If we let the random variable $X$ denote the number of different faces that appear in three tosses of a fair die, then $X$ can either be $1$ (if all three dice show the same face), $2$ (if exactly two dice show the same face), or $3$ (if all three dice show different faces).
The number of ways in which $X=1$ (i.e., all three tosses of the fair die show the same face) is $6$ ways, since there are $\displaystyle {6\choose 1} = 6$ ways to choose the number that will show on each of the three tosses of the fair die.

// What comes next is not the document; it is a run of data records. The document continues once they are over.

DFT results

compound & symmetry & method & result \\
\hline
InPtBa2 & Amm2 & r2SCAN & density of states at the Fermi level with spin-orbit coupling 0.89 per eV per atom \\
Al2Ir3Mg & P4/mmm & r2SCAN & density of states at the Fermi level with spin-orbit coupling 0.17 per eV per atom; cohesive energy including spin-orbit coupling 5.54 eV atom⁻¹ \\
Co2Sn3 & R-3c & r2SCAN & density of states at the Fermi level with spin-orbit coupling 0.42 per eV per atom \\
Sn2AuAgLa2 & P3m1 & r2SCAN & density of states at the Fermi level with spin-orbit coupling 0.09 per eV per atom \\
Al3RhHf2 & R-3m & r2SCAN & density of states at the Fermi level with spin-orbit coupling 0.63 per eV per atom; cohesive energy including spin-orbit coupling 5.42 eV atom⁻¹ \\
Sr4AuSn & C2/c & r2SCAN & density of states at the Fermi level with spin-orbit coupling 0.68 per eV per atom \\
Ti3PdTe6 & R-3 & r2SCAN & density of states at the Fermi level with spin-orbit coupling 0.50 per eV per atom \\
Y2PtIn3 & Pmm2 & r2SCAN & density of states at the Fermi level with spin-orbit coupling 0.49 per eV per atom \\
Rh2CoW & Amm2 & r2SCAN & density of states at the Fermi level with spin-orbit coupling 0.49 per eV per atom; cohesive energy including spin-orbit coupling 5.83 eV atom⁻¹ \\
TaSe2S & Cmcm & r²SCAN+rVV10 & density of states at the Fermi level with spin-orbit coupling 0.37 per eV per atom \\
InTaFe2 & Fm-3m & r2SCAN & density of states at the Fermi level with spin-orbit coupling 0.37 per eV per atom \\
OsPb2Na2O6 & C2/m & r2SCAN & density of states at the Fermi level with spin-orbit coupling 0.14 per eV per atom \\
SnSr3N & Cmmm & r²SCAN+rVV10 & density of states at the Fermi level with spin-orbit coupling 0.08 per eV per atom \\
SnAuPd3 & Cmcm & r2SCAN & density of states at the Fermi level with spin-orbit coupling 0.36 per eV per atom \\
InAu4CuMg2 & R-3m & r2SCAN & density of states at the Fermi level with spin-orbit coupling 0.26 per eV per atom \\
PuBi2AgO8 & C2/m & r2SCAN & density of states at the Fermi level with spin-orbit coupling 0.08 per eV per atom \\
Al2Ir2Mn2VTa & P-4m2 & r2SCAN & density of states at the Fermi level with spin-orbit coupling 0.04 per eV per atom; cohesive energy including spin-orbit coupling 5.41 eV atom⁻¹ \\
NbMgTeO6 & P-31c & r2SCAN & density of states at the Fermi level with spin-orbit coupling 0.09 per eV per atom \\
La6As2Te3S & C2/m & r²SCAN+rVV10 & density of states at the Fermi level with spin-orbit coupling 0.39 per eV per atom \\
V3Co3Pt2 & Pmmm & r2SCAN & density of states at the Fermi level with spin-orbit coupling 0.77 per eV per atom; cohesive energy including spin-orbit coupling 5.05 eV atom⁻¹ \\
Al3Au5Ag2 & C2/c & r2SCAN & density of states at the Fermi level with spin-orbit coupling 0.22 per eV per atom \\
AuPtY & Cmcm & r2SCAN & density of states at the Fermi level with spin-orbit coupling 0.52 per eV per atom \\
ThCeNa2Se4 & P2/m & r²SCAN+rVV10 & density of states at the Fermi level with spin-orbit coupling 0.59 per eV per atom \\
Zn4AuY & Cmcm & r2SCAN & density of states at the Fermi level with spin-orbit coupling 0.49 per eV per atom \\
SnPd7Ge2 & I4/mmm & r2SCAN & density of states at the Fermi level with spin-orbit coupling 0.30 per eV per atom \\
PtCa2B10 & Pbam & r2SCAN & density of states at the Fermi level with spin-orbit coupling 0.04 per eV per atom; cohesive energy including spin-orbit coupling 5.98 eV atom⁻¹ \\
Pd6HfGe & Cmmm & r2SCAN & density of states at the Fermi level with spin-orbit coupling 0.23 per eV per atom \\
Au5Pd3 & Cmmm & r2SCAN & density of states at the Fermi level with spin-orbit coupling 0.34 per eV per atom \\
Ir5Fe & P2/m & r2SCAN & density of states at the Fermi level with spin-orbit coupling 0.76 per eV per atom; cohesive energy including spin-orbit coupling 6.17 eV atom⁻¹ \\
Am2LiO3 & Immm & r2SCAN & density of states at the Fermi level with spin-orbit coupling 0.84 per eV per atom \\
IrMn8Mo3 & P3m1 & r2SCAN & density of states at the Fermi level with spin-orbit coupling 0.82 per eV per atom \\
WTa6 & R-3 & r2SCAN & density of states at the Fermi level with spin-orbit coupling 1.07 per eV per atom; cohesive energy including spin-orbit coupling 7.55 eV atom⁻¹ \\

Thus, $P(X=1) = 6/216=1/36$.
The number of ways in which $X=2$ (i.e., exactly two of the three tosses show the same face) is $\displaystyle {6\choose 1}\cdot {3\choose 2}\cdot 5 = 6\cdot 3\cdot 5 = 90$ ways since there are $\displaystyle {6\choose 1} = 6$ ways to choose the number that will be shown by exactly two of the three tosses, there are $\displaystyle {3\choose 2} = 3$ ways to choose which two tosses will share this number, and there are $5$ ways to assign a number for the face shown on the remaining toss of the three tosses.
Thus, $P(X=2) = 90/216=15/36$.
The number of ways in which $X=3$ (i.e., all three tosses show different faces) is $6\cdot 5\cdot 4 = 120$ ways, since the first toss may come up in $6$ ways, the second toss in $5$ ways (as the face shown has to be different from that of the first toss), and the third toss in $4$ ways (as the face shown has to be different from that of the first two tosses).
Thus, $P(X=3) = 120/216=20/36$.
All told, the pdf of $X$ is
$\begin{align*}
p_X(k) &= P(X=k),\ k=1,2,3 \\
\color{blue}{p_X(k)} &\color{blue}{=\begin{cases} 1/36, & k=1 \\ 15/36, & k=2 \\ 20/36, & k=3 \end{cases} }
\end{align*}$